Asked whether the recent flurry of announcements make up for the axing of local authority budgets since 2010, Howell conceded that the cuts regionally had gone too far. Durham county council has endured a 37% funding cut and axed around £250m from its budget since then, according to Labour.

“I do think there’s questions as to how deep the cuts have had to go [at Durham county council],” he said. “But I think the balance across the country is a different question.”

The Conservatives point to the Teesworks freeport, one of the UK’s biggest regeneration schemes, as an example of levelling up in the region. But despite promises to create thousands of jobs, the government-backed project has been criticised for a lack of transparency and the absence of any guarantee of value for money.

A devolution agreement for the north-east will bring a promised £100m in new funding and powers over transport, housing and skills when the region elects its first metro mayor on 2 May.

Yet the grand announcements about “trailblazer” deals, freeports and economic campuses are far removed from the needs of places such as Trimdon, a tight-knit colliery village 10 miles west of Hartlepool. It is one of the hundreds of villages, 14 towns and a city that makes up County Durham, but many feel the cash stays near the top.

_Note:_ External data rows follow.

# A search for spin spirals for S5: FrMnCl3

Its self-consistent runs, the preliminary ones and those for corrections included. Energies and band edges depend on the cutoff and k-points, and different programs and functionals share no zero. A gap that is reported also takes in k-points off these meshes
| Program | Functional | Cutoff (eV) | Cell | Å³/atom | k-points | Energy (eV) | Band edges on its mesh (eV) | Pressure (GPa) | Largest force (eV/Å) |
| --- | --- | --- | --- | --- | --- | --- | --- | --- | --- |
| Our DFT code | r2scan+rvv10 (spin) | 500 | Fr4Mn4Cl12 | 28.627 | 14 | −87529.07461 | 4.8214 8.2557 | −0.285 | 0.0784 |
| Our DFT code | r2scan+rvv10 (spin) | 500 | Fr4Mn4Cl12 | 28.627 | 14 | −87528.99769 | 4.9503 7.9067 | −0.180 | 0.2217 |
| Our DFT code | r2scan+rvv10 (spin) | 500 | Fr4Mn4Cl12 | 28.627 | 14 | −87528.99707 | 4.9462 7.9097 | −0.179 | 0.2356 |
| Our DFT code | r2scan+rvv10 (spin) | 500 | Fr4Mn4Cl12 | 28.627 | 14 | −87528.99499 | 4.9888 7.7307 | −0.175 | 0.1721 |
| Our DFT code | r2scan+rvv10 (spin) | 500 | Fr4Mn4Cl12 | 28.627 | 14 | −87528.99513 | 4.9940 7.7356 | −0.175 | 0.1613 |
| Our DFT code | r2scan+rvv10 (spin) | 500 | Fr4Mn4Cl12 | 28.627 | 14 | −87528.99404 | 4.9610 7.7136 | −0.174 | 0.2318 |
| Our DFT code | r2scan+rvv10 (spin) | 500 | Fr8Mn8Cl24 | 28.627 | 8 | −175058.07388 | 4.8754 7.9799 | −0.233 | 0.1469 |
| Our DFT code | r2scan+rvv10 (spin) | 500 | Fr8Mn8Cl24 | 28.627 | 8 | −175058.07309 | 4.8677 7.9739 | −0.232 | 0.1728 |
| Our DFT code | r2scan+rvv10 (spin) | 500 | Fr8Mn8Cl24 | 28.627 | 8 | −175057.99418 | 4.9656 7.7939 | −0.177 | 0.1060 |
| Our DFT code | r2scan+rvv10 (spin) | 500 | Fr8Mn8Cl24 | 28.627 | 10 | −175057.91035 | 5.0208 7.6479 | −0.119 | 0.1665 |
| Our DFT code | r2scan+rvv10 (spin) | 500 | Fr8Mn8Cl24 | 28.627 | 10 | −175057.90763 | 5.0003 7.6302 | −0.118 | 0.2362 |
| Our DFT code | r2scan+rvv10 (spin) | 500 | Fr8Mn8Cl24 | 28.627 | 10 | −175058.06987 | 4.8897 7.9118 | −0.230 | 0.2327 |
| Our DFT code | r2scan+rvv10 (spin) | 500 | Fr4Mn4Cl12 | 28.627 | 14 | −87528.91070 | 5.0878 7.4338 | −0.055 | 0.0768 |
| Our DFT code | r2scan+rvv10 (spin) | 500 | Fr8Mn8Cl24 | 28.627 | 8 | −175057.82147 | 5.0878 7.4337 | −0.055 | 0.0768 |
| Our DFT code | r2scan+rvv10 (spin) | 500 | Fr8Mn8Cl24 | 28.627 | 10 | −175057.82145 | 5.0878 7.4337 | −0.055 | 0.0768 |
| Our DFT code | r2scan+rvv10 (spin) | 500 | Fr8Mn8Cl24 | 28.627 | 7 | −175058.14991 | 4.8244 8.3091 | −0.285 | 0.0785 |
| Our DFT code | r2scan+rvv10 (spin) | 500 | Fr4Mn4Cl12 | 28.627 | 13 | −87529.07461 | 4.8214 8.2557 | −0.285 | 0.0784 |
| Our DFT code | r2scan+rvv10 (spin) | 500 | Fr8Mn8Cl24 | 28.627 | 8 | −175058.14997 | 4.8036 8.3124 | −0.285 | 0.0783 |
| Our DFT code | r2scan+rvv10 (spin) | 500 | Fr4Mn4Cl12 | 28.627 | 14 | −87529.07463 | 4.8214 8.2557 | −0.285 | 0.0784 |
| Our DFT code | r2scan+rvv10 (spin) | 500 | Fr8Mn8Cl24 | 28.627 | 8 | −175058.14997 | 4.8103 8.3125 | −0.285 | 0.0784 |
| Our DFT code | r2scan+rvv10 (spin) | 500 | Fr8Mn8Cl24 | 28.627 | 8 | −175058.07388 | 4.8771 7.9801 | −0.233 | 0.1469 |
| Our DFT code | r2scan+rvv10 (spin) | 500 | Fr8Mn8Cl24 | 28.627 | 10 | −175058.07257 | 4.9411 7.9498 | −0.232 | 0.1477 |
| Our DFT code | r2scan+rvv10 (spin) | 500 | Fr4Mn4Cl12 | 28.627 | 18 | −87529.07462 | 4.8274 8.2557 | −0.285 | 0.0784 |
| Our DFT code | r2scan+rvv10 (spin) | 500 | Fr8Mn8Cl24 | 28.627 | 10 | −175058.07179 | 4.9370 7.9440 | −0.231 | 0.1735 |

During a coffee morning at Trimdon station community centre, a 10-minute walk from Blair’s former constituency home, there was anger about the lack of local buses. It takes three hours and three buses to travel the 29 miles to Newcastle, one villager fumes. There is only one service an hour to Darlington, Durham and Hartlepool. On Sundays, they say, not a single bus rolls into or out of the village.

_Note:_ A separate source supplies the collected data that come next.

# Charges and bonding: MnSnOF6, polymorph S7

The nominal charges in MnSnOF6 are Mn +4, Sn +4, O -2 and F -1.

Charges and bonding of MnSnOF6 in polymorph S7
Structure: S7 (P42/mcm), 36 atoms
Spins: collinear, with opposed sublattices, the lowest order found in this cell; U − J: Mn 1.7 eV, as calculated in VASP for this composition, chosen within the range tried to match HSE06's moment
Method: Bader basins of the density in r²SCAN+U with rVV10, by critic2

Bader charges (e) and basin volumes (Å³), as each element's mean (± is the change with lighter settings and to HSE06, and at least 0.01)
Mn: +1.72 ± 0.01, nominal charge +4, volume 9.7
Sn: +2.84 ± 0.03, nominal charge +4, volume 9.3
O: -0.01 ± 0.01, nominal charge -2, volume 11.5
F: -0.76 ± 0.01, nominal charge -1, volume 17.4
Nominal charges are assumed with the formula, for every polymorph alike, and need not be this structure's oxidation states

Hirshfeld charges (e), as each element's mean
Mn +0.42, Sn +0.76, O +0.05, F -0.21

Least density on the line between neighbours (e/Å³), as a mean, with their mean distance and the ELF there
O–O: 3.77 at 1.20 Å, ELF 0.82
Sn–F: 0.72 at 1.98 Å, ELF 0.25
Mn–F: 0.38 at 2.10 Å, ELF 0.10

Range of the smooth density's electrostatic energy at the nuclei, among each element's sites (eV; not core levels: no exchange, correlation or one-centre terms)
Mn 0.00, Sn 0.00, O 0.00, F 0.09

Moments of 0.1 μB or more, in spheres (radii O 0.55 Å, Mn 0.94 Å; the spin outside is missed, so projected moments can be larger)
Mn +4.26, +4.26, -4.26, -4.26; O +0.57, -0.57, +0.57, -0.57

Wall time and hardware
r²SCAN+rVV10+U, self-consistent (for the charges), in VASP at 600 eV, 36 atoms of S7 (P42/mcm), 8 k-points, 188 bands: 1451 s on 16 CPU cores (AMD EPYC)
r²SCAN+rVV10+U, ELF of converged orbitals (for the charges), in VASP at 600 eV, 36 atoms of S7 (P42/mcm), 8 k-points, 188 bands: 19 s on 16 CPU cores (AMD EPYC)
r²SCAN+U, self-consistent (for the charges' error bars), in VASP at 500 eV, 36 atoms of S7 (P42/mcm), 1 k-point, 188 bands: 155 s on 16 CPU cores (AMD EPYC)
HSE06, self-consistent from converged r²SCAN+U orbitals (for the charges' error bars), in VASP at 500 eV, 36 atoms of S7 (P42/mcm), 1 k-point, 176 bands: 267 s on 16 CPU cores (AMD EPYC)
Bader basins in critic2, 36 atoms of S7 (P42/mcm), grid 144×144×144: 13.7 s with 16 CPU threads (AMD EPYC)
Hirshfeld charges in critic2, 36 atoms of S7 (P42/mcm), grid 144×144×144: 21.5 s with 16 CPU threads (AMD EPYC)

“We’re just stuck,” said Rachel Large, 48, who moved to Trimdon from London in early 2002. “When I moved here, it was like a 1960s bus service, and it’s got worse. We’re forgotten about here.”

A Sunday service is expected to begin within weeks, but will be still be limited. Government ministers might point to mayors and freeports as examples of levelling up, said Derek Bradley, the community centre manager, but these villages “have nothing”.

Bradley, 57, a former colliery worker, has run the century-old centre for 15 years and worked with generations of families whose horizons, he said, had been limited by the lack of public transport: “A young lad I spoke to recently hadn’t been to the seaside before. It’s 20 minutes away..”

To Jean Jamb, 59, voting for the Conservatives in 2019 had been “a big let-down,” even though she liked Howell. As for levelling up, she said, it was all “wind and watter” – all talk and no action.